The Social Sciences and Humanities Research Council of Canada has awarded Prof. Terry Donaldson of Wycliffe College a three-year research grant ($35,000), for a project entitled "Identity, Ethnicity and the Emergence of Gentile Christianity."
The project deals with a well-recognized aspect of early Christianity—the process by which it developed, in the first century and a half of its existence, from a messianic movement located entirely within the Jewish world into a largely Gentile religion beginning to make its way in the larger Roman world. While the process has been studied from many angles, this project will attempt to shed fresh light on it by using the categories of identity and ethnicity.

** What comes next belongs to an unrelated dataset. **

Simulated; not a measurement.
{"formula": "Rb3LaO3", "space_group": "Imma", "property": "orbital make-up of the electronic states", "method": {"name": "r²SCAN, with Löwdin's projections of the states", "program": "our DFT code", "known_error": "In our tests on 61 crystals, our DFT code and VASP agreed within 0.05 eV on a centre and 1 point on a share nine times in ten, but another choice of orbitals often changes a share by 10 to 60% of itself, and typically moves a centre by 0.1 eV, or by 0.3 for an early metal's d and 0.7 for a metal's p."}, "notes": ["Our DFT code projects the states on free atoms' orbitals, made orthogonal by Löwdin's method, and our own script averages over energy, so counts and shares are approximate.", "A shell's centre is the mean energy of the middle 80% of its filled states, over all its element's atoms, and its marks are the means around their 10% and 90% points. Its count includes its share of the bonds, so a formally empty shell has one too.", "What a shell has below the lowest energy that is counted, as in the 2s bands of N, O and F, is left out, so its count can be short.", "Energies are from the valence-band top, and states are counted down to −12 eV, or −17 for Rb 4p. A shell may have gaps between its marks, so its centre is a mean and needn't be a level. Weight in a distant band can pull a mark far out, and the centre too.", "The shares of the highest filled and the lowest empty state are means over any states that are degenerate with them. Those within 0.3 eV can differ, since a flatter band nearby can outweigh that state.", "The d shell of La is wide enough to take in part of the neighbours' states, so its weight in the filled states can be too high.", "The f shell of La is empty in the free atom, so its count is mixed in from other states, and its weight in the filled states depends much on the projection.", "These states are calculated without spin–orbit coupling, which would split Rb 4p.", "The remaining notes are on the crystal's structure and ground state.", "The gap in r²SCAN is typically 20 to 30% too narrow, by our tests."], "caution": "Some of these results are doubtful; see the notes after them.", "structure": {"cell": {"a": 7.31, "b": 7.872, "c": 11.687}, "sites": [["Rb", "4e", 0, 0.25, 0.2216], ["Rb", "8f", 0.2549, 0, 0], ["La", "4e", 0, 0.25, 0.7845], ["O", "4e", 0, 0.25, 0.9783], ["O", "8g", 0.25, 0.551, 0.25]], "relaxed_in": "r²SCAN", "starting_structure": "a calculated one from the Alexandria database"}, "values": {"filled_shells": {"Rb 4p": {"electrons_per_atom": 5.9, "centre_eV": -10.86, "lower_mark_eV": -11.4, "upper_mark_eV": -10.5}, "La 5d": {"electrons_per_atom": 1.4, "centre_eV": -1.37, "lower_mark_eV": -2.6, "upper_mark_eV": -0.8}, "La 4f": {"electrons_per_atom": 0.2, "centre_eV": -0.71, "lower_mark_eV": -1.4, "upper_mark_eV": -0.1}, "O 2p": {"electrons_per_atom": 5.1, "centre_eV": -0.93, "lower_mark_eV": -1.6, "upper_mark_eV": -0.2}}, "shares_within_0.3_eV_of_the_valence_band_top_percent": {"O 2p": 89, "La 4f": 3, "La 5d": 1, "the rest": 7}, "shares_within_0.3_eV_of_the_conduction_band_bottom_percent": {"La 5d": 6, "O 2p": 3, "La 4f": 1, "the rest": 90}, "shares_of_the_highest_filled_state_percent": {"O 2p": 90, "La 4f": 2, "the rest": 8}, "shares_of_the_lowest_empty_state_percent": {"La 5d": 6, "La 4f": 1, "O 2p": 1, "the rest": 93}}, "ground_state": {"method": "r²SCAN", "program": "our DFT code", "energy_above_hull_meV_per_atom": 29, "magnetic_order": "none"}, "notes_on_the_results": {"notes": ["The highest energy at which Rb 4p holds most of the states is −10.32 eV, and the next band begins 8.40 eV above that.", "The rest of the states lies in shells that aren't named, such as most elements' outer s, or in no orbital, as between the atoms. At the conduction-band bottom it is so large that the named shells are a poor description. Most metals' empty p shells aren't projected on, so their neighbours' counts and shares take in part of that weight."]}, "run_times": {"this_property": ["Our DFT code, r²SCAN single point with density of states (14 atoms, 5×5×5 k-mesh, 10×10×10 k-mesh for the density of states): 32 s on 16 vCPUs (Intel Xeon)."]}}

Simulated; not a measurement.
{"formula": "Fr2NaLaAt6", "space_group": "Fm-3m", "property": "orbital make-up of the electronic states", "method": {"name": "r²SCAN+rVV10, with Löwdin's projections of the states", "program": "our DFT code", "known_error": "In our tests on 61 crystals, our DFT code and VASP agreed within 0.05 eV on a centre and 1 point on a share nine times in ten, but another choice of orbitals often changes a share by 10 to 60% of itself, and typically moves a centre by 0.1 eV, or by 0.3 for an early metal's d and 0.7 for a metal's p."}, "notes": ["Our DFT code projects the states on free atoms' orbitals, made orthogonal by Löwdin's method, and our own script averages over energy, so counts and shares are approximate.", "A shell's centre is the mean energy of the middle 80% of its filled states, over all its element's atoms, and its marks are the means around their 10% and 90% points. Its count includes its share of the bonds, so a formally empty shell has one too.", "Energies are from the valence-band top, and states are counted down to −12 eV, or −17 for La 5d and At 6p. A shell may have gaps between its marks, so its centre is a mean and needn't be a level. Weight in a distant band can pull a mark far out, and the centre too.", "The shares of the highest filled and the lowest empty state are means over any states that are degenerate with them. Those within 0.3 eV can differ, since a flatter band nearby can outweigh that state.", "The rest of the states lies in shells that aren't named, such as most elements' outer s, or in no orbital, as between the atoms. At the lowest empty state it is so large that the named shells are a poor description. Most metals' empty p shells aren't projected on, so their neighbours' counts and shares take in part of that weight.", "The d shell of La is wide enough to take in part of the neighbours' states, so its weight in the filled states can be too high.", "The f shell of La is empty in the free atom, so its count is mixed in from other states, and its weight in the filled states depends much on the projection.", "r²SCAN puts the empty f levels of La too low, so their share of the lowest empty states can be too high.", "These states are calculated without spin–orbit coupling, which would split At 6p.", "The remaining notes are on the crystal's structure and ground state.", "Nearly all the compounds of At and Fr from which the hull is built are copies of like elements' compounds, so a missing competing phase is likelier than usual.", "Spin–orbit coupling, left out unless a result names it, is strong in At. In our r²SCAN tests it raised four astatides' formation energies by 0.2 eV per At atom, lowered KAtF₄'s by as much, and narrowed the astatides' gaps by up to 0.9 eV.", "The gap in r²SCAN+rVV10 is typically 20 to 30% too narrow, by our tests.", "With spin–orbit coupling a gap in r²SCAN+rVV10 is usually too narrow, so it needn't be nearer the real one than the gap without."], "values": {"filled_shells": {"La 5d": {"electrons_per_atom": 1.8, "centre_eV": -2.02, "lower_mark_eV": -9.5, "upper_mark_eV": -1.0}, "La 4f": {"electrons_per_atom": 0.2, "centre_eV": -0.67, "lower_mark_eV": -1.4, "upper_mark_eV": -0.4}, "At 6p": {"electrons_per_atom": 5.5, "centre_eV": -1.15, "lower_mark_eV": -2.1, "upper_mark_eV": -0.3}}, "shares_within_0.3_eV_of_the_valence_band_top_percent": {"At 6p": 99, "the rest": 1}, "shares_within_0.3_eV_of_the_conduction_band_bottom_percent": {"La 4f": 86, "La 5d": 9, "At 6p": 2, "the rest": 3}, "shares_of_the_highest_filled_state_percent": {"At 6p": 100}, "shares_of_the_lowest_empty_state_percent": {"the rest": 100}}, "structure": {"cell": {"a": 12.687}, "sites": [["Fr", "8c", 0.25, 0.25, 0.25], ["Na", "4a", 0, 0, 0], ["La", "4b", 0.5, 0.5, 0.5], ["At", "24e", 0.2472, 0, 0]], "relaxed_in": "r²SCAN+rVV10", "starting_structure": "a guess, made by putting other elements into another crystal's structure, with its cell estimated from like compounds, by learned potentials and a fit to DFT's volumes"}, "ground_state": {"method": "r²SCAN+rVV10", "program": "our DFT code", "energy_above_hull_meV_per_atom": 26, "magnetic_order": "none"}, "run_times": {"this_property": ["Our DFT code, r²SCAN+rVV10 single point with density of states (10 atoms, 4×4×4 k-mesh, 8×8×8 k-mesh for the density of states): 13 s on 16 vCPUs (AMD EPYC)."]}}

"Gentiles" did not think of themselves as such; this is a Jewish term, used as a blanket category for those who were not Jews. Gentiles who came into the church brought other identities with them, having to do with their cities, ethnic groups, social classes, various degrees of Hellenization, Roman provinces, and so on. Since the category "Gentile" was well established in Christian scripture, many non-Jewish believers came to think of themselves as Gentiles; others came to think instead that they had been Gentiles before but as Christians were Gentiles no longer. In either case, such an identity co-existed and interacted with the native identities that they brought with them and with new identities specific to the Christian movement (Christian; "third race"; "true Israel"; etc.).
Prof. Donaldson’s purpose is to examine the development of Christian identity among Gentile Christians and various forms of Gentile Christianity in this period, by viewing it in the context of race and ethnicity in the Roman world and through the lens of contemporary social-scientific study of ethnicity and identity.
Prof. Donaldson is the author of Judaism and the Gentiles: Jewish Patterns of Universalism (to 135 CE), published by Baylor University Press (2008) and available through CRUX books at Wycliffe College. It shows that second-temple Jewish tradition comprised a variety of views about the religious status and possibilities of Gentiles, that there was notable Gentile interest in Jewish religion, that many Jews welcomed this interest, and that a hope for an eschatological conversion of Gentiles was entertained widely. The itemized analysis of literary and inscriptional texts will enable students and scholars to verify matters for themselves; and the careful conclusions are cogent and balanced. It is a noteworthy contribution, important for all serious students of ancient Judaism and early Christianity.